┌─ PROVIDED PASSAGE

[Magdalen] US Higher Education

Scott Knitter scottknitter at gmail.com
Mon Jan 12 14:18:15 UTC 2015


We certainly had plenty of testing at Michigan State, in the form of
actual examinations as well as papers to be written. And listening
exams in music literature class: the worst was in a course on Bach
taught by the dryly witty organ professor. We sat at desks in the
organ recital hall (the organ took up half the room), and he played
excerpts for us to identify. He wasn't above playing a single chord
for an excerpt, to much laughter, but of course something about the
chord, or the registration, or something hidden in his brain was
supposed to clue us in. Then there were his exams: one of them had a
single question: Tell me everything you know about Bach's years in
Leipzig...or something similarly preposterous. (I'm being ironic
here...couldn't stand the guy's teaching but did enjoy his humor.)

The traditional mnemonic device in music listening exams was
memorizing fake lyrics to the tune (easier in classical/romantic-era
music:
It's a bird, it's a plane, it's a Mozart
Herr Mozart's in the closet! Let him out! Let him out! Let him out!
...which kept the composer's name in mind but not the number of the
symphony, sadly.

Then there was the one we loved to sing but gave no clue to the piece,
from Tchaikovsky's Fourth (the saddish theme from the finale):

Mrs. Toscanini had a baby.
Mrs. Toscanini had a baby.
The father was Arturo, only maybe.
The father was Arturo, only maybe.

But most testing at MSU was of the conventional kind: blue-book essay
writing. And most listening exams were way harder than recognizing
those themes.

On Sun, Jan 11, 2015 at 11:20 AM, Roger Stokes
<roger.stokes65 at btinternet.com> wrote:
> I am nearing the end of a book (on Kindle) considering the US Higher
> Education system.  The author says so many credits are required for a
> degree, a concept I can understand.  However he then suggests that credits
> are obtained by attending so many hours of lectures and implies that there
> is no real test of what has been learned during the course.
>
> Is this really the case - turn up and you get the credits with minimal
> testing?

└─

■ TASK ITEM:
According to the message on testing at Michigan State, in which room did students sit at desks for the course on Bach?

┌─ GIVEN DATA

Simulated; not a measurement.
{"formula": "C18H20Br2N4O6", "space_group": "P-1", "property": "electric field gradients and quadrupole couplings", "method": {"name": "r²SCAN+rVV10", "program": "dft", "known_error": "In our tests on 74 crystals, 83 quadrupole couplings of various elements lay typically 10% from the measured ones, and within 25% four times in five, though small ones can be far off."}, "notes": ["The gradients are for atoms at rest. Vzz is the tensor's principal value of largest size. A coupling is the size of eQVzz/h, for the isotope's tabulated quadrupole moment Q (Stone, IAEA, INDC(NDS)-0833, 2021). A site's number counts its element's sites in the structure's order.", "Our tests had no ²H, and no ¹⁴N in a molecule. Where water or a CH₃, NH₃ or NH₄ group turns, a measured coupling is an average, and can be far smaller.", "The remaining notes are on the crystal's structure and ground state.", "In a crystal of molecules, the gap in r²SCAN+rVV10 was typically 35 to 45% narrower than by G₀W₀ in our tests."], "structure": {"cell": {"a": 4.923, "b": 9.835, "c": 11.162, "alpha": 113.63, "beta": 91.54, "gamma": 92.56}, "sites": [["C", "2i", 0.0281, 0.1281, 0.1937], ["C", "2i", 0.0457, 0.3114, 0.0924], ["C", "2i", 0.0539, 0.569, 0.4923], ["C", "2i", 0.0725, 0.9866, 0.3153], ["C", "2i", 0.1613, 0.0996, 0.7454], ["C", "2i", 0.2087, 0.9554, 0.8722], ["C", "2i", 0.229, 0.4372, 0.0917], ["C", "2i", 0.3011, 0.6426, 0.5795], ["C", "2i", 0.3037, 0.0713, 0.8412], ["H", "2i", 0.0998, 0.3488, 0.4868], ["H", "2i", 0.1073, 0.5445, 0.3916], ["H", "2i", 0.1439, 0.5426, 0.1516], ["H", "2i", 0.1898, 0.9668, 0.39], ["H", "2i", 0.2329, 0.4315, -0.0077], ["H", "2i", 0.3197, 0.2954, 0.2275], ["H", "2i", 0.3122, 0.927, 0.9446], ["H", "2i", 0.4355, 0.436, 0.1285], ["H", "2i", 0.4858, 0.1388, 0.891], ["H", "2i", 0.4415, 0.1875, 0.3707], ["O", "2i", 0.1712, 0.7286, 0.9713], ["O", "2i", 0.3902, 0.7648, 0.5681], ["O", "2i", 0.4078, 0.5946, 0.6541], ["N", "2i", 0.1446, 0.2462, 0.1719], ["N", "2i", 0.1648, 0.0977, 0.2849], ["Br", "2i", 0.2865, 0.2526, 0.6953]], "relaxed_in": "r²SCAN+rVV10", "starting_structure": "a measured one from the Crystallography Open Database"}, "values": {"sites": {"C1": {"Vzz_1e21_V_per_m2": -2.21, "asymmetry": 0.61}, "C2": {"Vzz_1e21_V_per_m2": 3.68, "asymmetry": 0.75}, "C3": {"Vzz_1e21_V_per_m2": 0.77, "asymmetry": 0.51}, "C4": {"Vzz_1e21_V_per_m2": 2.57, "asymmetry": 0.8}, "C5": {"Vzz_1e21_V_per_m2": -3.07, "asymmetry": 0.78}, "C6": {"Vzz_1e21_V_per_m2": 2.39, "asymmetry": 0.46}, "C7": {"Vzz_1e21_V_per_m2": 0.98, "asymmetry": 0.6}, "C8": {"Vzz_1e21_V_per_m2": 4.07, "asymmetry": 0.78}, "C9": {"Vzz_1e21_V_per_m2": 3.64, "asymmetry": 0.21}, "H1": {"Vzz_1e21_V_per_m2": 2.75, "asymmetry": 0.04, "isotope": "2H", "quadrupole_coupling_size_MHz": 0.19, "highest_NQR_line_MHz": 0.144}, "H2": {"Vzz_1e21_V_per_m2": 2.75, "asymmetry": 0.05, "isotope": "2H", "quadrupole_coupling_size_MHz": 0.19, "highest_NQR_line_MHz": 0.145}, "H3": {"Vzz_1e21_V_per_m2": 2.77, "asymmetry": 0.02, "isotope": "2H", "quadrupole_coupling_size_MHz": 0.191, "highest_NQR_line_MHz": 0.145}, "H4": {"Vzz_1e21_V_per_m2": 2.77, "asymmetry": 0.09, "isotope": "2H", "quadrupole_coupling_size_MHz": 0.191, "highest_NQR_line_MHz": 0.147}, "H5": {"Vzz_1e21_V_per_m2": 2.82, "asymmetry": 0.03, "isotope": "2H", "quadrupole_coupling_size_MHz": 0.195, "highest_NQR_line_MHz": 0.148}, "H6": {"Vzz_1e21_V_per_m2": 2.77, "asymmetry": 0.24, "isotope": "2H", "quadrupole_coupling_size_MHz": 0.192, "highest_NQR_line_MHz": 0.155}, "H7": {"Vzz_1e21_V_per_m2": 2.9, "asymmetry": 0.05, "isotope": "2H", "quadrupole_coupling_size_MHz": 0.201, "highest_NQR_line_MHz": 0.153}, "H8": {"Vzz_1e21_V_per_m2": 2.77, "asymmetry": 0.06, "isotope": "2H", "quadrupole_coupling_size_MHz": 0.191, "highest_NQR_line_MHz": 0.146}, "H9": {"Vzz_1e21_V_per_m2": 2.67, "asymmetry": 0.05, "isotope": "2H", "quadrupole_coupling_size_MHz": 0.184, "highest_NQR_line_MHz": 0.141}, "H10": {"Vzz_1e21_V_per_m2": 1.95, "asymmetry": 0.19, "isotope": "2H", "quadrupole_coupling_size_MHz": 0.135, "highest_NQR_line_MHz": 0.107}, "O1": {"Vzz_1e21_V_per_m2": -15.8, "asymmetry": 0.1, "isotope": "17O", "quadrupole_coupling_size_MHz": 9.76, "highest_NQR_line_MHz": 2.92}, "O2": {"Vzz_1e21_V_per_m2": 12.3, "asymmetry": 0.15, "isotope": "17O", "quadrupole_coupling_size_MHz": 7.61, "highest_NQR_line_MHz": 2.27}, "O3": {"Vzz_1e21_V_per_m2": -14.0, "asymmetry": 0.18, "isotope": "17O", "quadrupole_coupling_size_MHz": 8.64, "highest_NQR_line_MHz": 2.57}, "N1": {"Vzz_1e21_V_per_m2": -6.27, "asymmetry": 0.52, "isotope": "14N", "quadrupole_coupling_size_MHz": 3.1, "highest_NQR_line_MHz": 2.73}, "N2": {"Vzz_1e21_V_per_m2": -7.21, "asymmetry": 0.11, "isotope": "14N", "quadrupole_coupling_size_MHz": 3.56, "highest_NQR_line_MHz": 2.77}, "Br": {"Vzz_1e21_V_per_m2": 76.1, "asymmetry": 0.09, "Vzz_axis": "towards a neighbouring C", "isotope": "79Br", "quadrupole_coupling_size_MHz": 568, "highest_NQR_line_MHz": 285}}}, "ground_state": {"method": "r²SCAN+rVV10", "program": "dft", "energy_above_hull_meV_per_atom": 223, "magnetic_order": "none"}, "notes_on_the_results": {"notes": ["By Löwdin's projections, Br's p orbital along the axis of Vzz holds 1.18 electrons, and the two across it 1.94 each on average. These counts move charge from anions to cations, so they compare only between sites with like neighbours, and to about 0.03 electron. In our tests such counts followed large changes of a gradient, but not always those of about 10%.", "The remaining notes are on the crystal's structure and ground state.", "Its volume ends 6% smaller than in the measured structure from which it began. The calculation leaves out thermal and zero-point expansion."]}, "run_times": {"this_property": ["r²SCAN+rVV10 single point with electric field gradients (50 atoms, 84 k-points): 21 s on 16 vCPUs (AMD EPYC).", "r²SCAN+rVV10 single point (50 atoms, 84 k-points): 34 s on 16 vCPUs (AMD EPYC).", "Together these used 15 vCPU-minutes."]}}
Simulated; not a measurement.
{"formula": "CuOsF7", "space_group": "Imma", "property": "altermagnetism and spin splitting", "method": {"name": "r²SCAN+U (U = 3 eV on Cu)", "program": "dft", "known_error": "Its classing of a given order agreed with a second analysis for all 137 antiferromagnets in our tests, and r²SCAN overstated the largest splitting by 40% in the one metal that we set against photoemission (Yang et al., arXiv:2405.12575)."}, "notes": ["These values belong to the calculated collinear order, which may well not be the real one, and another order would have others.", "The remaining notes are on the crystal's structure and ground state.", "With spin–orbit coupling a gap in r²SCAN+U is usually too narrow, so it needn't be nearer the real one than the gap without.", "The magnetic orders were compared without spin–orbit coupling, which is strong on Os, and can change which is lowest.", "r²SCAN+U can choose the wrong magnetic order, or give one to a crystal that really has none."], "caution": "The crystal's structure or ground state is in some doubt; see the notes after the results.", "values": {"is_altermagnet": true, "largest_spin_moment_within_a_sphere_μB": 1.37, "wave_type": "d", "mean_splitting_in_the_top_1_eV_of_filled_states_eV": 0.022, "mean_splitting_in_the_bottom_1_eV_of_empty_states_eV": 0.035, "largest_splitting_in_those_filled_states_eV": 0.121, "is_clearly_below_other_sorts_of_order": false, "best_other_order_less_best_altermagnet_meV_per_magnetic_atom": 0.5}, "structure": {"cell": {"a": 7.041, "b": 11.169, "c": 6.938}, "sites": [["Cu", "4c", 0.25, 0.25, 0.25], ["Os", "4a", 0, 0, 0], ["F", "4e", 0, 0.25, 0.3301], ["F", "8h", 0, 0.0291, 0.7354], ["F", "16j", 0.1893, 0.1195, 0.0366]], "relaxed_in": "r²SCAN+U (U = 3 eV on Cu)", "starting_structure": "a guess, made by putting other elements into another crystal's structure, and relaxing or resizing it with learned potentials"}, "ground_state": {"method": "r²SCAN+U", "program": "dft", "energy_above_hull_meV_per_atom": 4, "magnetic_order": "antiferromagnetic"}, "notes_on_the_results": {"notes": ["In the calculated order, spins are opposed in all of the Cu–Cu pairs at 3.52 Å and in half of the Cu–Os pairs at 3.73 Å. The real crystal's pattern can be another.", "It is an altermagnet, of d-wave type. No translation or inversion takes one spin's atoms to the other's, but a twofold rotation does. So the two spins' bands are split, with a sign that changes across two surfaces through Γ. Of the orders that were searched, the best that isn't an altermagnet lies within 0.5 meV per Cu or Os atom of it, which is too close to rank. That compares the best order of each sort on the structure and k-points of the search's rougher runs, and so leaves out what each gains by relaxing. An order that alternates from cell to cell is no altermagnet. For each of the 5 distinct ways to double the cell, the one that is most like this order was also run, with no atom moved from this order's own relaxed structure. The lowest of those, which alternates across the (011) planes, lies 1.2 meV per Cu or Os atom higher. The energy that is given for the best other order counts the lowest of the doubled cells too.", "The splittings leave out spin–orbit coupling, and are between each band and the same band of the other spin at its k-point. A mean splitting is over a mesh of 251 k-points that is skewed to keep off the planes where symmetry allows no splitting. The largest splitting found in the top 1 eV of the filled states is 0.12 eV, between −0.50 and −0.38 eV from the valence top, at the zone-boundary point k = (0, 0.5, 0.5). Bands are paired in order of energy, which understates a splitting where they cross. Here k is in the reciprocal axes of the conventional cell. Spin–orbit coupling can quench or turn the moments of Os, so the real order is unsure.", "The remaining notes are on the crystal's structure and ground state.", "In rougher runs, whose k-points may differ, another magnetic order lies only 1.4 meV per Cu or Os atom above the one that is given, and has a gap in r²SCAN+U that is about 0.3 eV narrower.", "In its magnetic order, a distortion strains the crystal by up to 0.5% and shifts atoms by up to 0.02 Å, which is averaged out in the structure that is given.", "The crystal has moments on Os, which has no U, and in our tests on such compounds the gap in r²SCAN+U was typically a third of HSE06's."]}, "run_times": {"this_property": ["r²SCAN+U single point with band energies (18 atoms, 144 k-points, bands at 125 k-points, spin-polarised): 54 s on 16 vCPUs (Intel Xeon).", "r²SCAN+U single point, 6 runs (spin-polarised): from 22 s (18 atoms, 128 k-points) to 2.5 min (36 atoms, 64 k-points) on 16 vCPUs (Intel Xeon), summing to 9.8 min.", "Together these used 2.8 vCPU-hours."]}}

└─

■ ANSWER TO THIS PROBLEM:
The organ recital hall.